Tankless water heaters are used to increase the temperature of water supplied from a water source. Such water heaters include an inlet, an outlet, a conduit for transporting water from the inlet to the outlet, and at least one heater element for increasing the temperature of the water prior to the water exiting the outlet.
In order to achieve a desired temperature of water exiting the outlet, it is often necessary to control the electrical energy supplied to one or more heater elements. The heating element(s) must be of sufficient wattage to maintain the desired outlet water temperature at the maximum flow rate of the tankless water heater. Obviously, if the wattage is insufficient, the temperature of water provided at the maximum flow rate will not be the desired temperature. However, with high wattage heating element(s), supplying hot water at very low flow rates is not possible without the risk of overheating the tankless water heater.
One such electric tankless water heater is seen in U.S. Pat. No. 10,830,492, which is commonly owned by the assignee of the present application and which is herein incorporated by reference in its entirety.

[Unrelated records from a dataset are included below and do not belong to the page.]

Simulation summary

crystal & space group & method & optical absorption edge at 1 μm⁻¹ (direct transitions only) [eV] & calculated absorption threshold measured from the band-gap energy [eV] & optical absorption edge at 10 μm⁻¹ (direct transitions only) [eV] & α at 589 nm (direct transitions only) [per μm] & η$_{max}$ of an ideal 0.5 μm thick solar cell (direct transitions only) [%] \\
\hline
Na5NpO6 & C2/m & r2SCAN shifted to the HSE06 gap+SOC & 3.00 & 0.01 & 3.67 & 0.00 & 3.6 \\
Bi$_{7}$Ti$_{4}$TaO$_{21}$ & C2 & r2SCAN shifted to the HSE06 gap & 4.21 & 0.33 & 4.66 & 0.00 & 0.0 \\
CsPaCl$_{5}$ & C2/c & r2SCAN+rVV10 shifted to the HSE06 gap & 4.53 & 1.23 & 6.51 & 0.00 & 0.3 \\
mercury(II) cyanamide & P2$_{1}$/c & r2SCAN+rVV10 shifted to the HSE06 gap & 3.65 & 0.43 & 4.40 & 0.00 & 0.8 \\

Simulation summary

[r2SCAN+rVV10] Na1 Nb1 Se2 [P63/mmc]: net magnetic moment = 0.0 μB/atom
[r2SCAN] Np1 O4 Tl1 [P21/c]: shear modulus = 23 GPa, Young's modulus = 58 GPa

Calculated properties

Calculations on a freestanding sheet of SiGe<sub>5</sub>P<sub>6</sub> with revTPSS yield an energy of mixing from GeP and SiP as such sheets of 2.216 meV/atom.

Calculated properties

| formula | symmetry | case | method | result |
|---|---|---|---|---|
| CdI2-type hafnium(IV) sulfide | - | point defect Cl_{S}, 1 in every 18 substituted | PET-OMat-S+D3(BJ) (machine-learned potential) | substitution energy -0.52 eV |
| arsenic | Cmce | nanosheet, 2-layer-thick film | r²SCAN+D3(BJ) | mean distance to the nearest neighbour 2.469 Å; height between the outermost atoms 7.918 Å; mean spacing of the layers 5.541 Å |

While existing electric tankless water heaters have proven acceptable for their intended purpose, a continuous need for improvement remains in the relevant art.
In one aspect, the invention provides a tankless water heater, for heating a continuous supply of water, that includes a leak detection system.
In another aspect, the invention provides a tankless water heater that includes a housing defining an enclosure; a water inlet port; a water outlet port; a heater assembly located within the housing, the heater assembly including a body defining a water flow path coupled to the water inlet port and the water outlet port; at least one heating element located within the water flow path; a flow sensing device configured to measure a flow condition of water between the water inlet port and the water outlet port; and a leak detection system. The leak detection system including a water collection area defined by a portion of the housing, a water sensor positioned adjacent to the water collection area and configured to detect the presence of water therein. The water sensor is coupled to a water stoppage valve that is moveable between an open position and a closed position. In the open position, the water stoppage valve permits the flow of water from the inlet port to the outlet port. In the closed position, the water stoppage valve prevents the flow of water from the inlet port to the outlet port. The water stoppage valve is configured to move from the open position to the closed position in response to a signal from the water sensor indicating that water is present in the water collection area.
In another aspect, the water stoppage valve is a solenoid valve.
In a further aspect, the water sensor is one of an optical level switch, a capacitance level sensor, an ultrasonic level sensor, a conductivity level sensor and a float switch.
In an additional aspect, the water collection area is defined by a bottom wall of the housing
In yet another aspect, the water collection area is defined by an upwardly concave portion of the housing.
In a further aspect, the water sensor is positioned centrally within the water collection area.
In an additional aspect, the water stoppage valve is a solenoid valve.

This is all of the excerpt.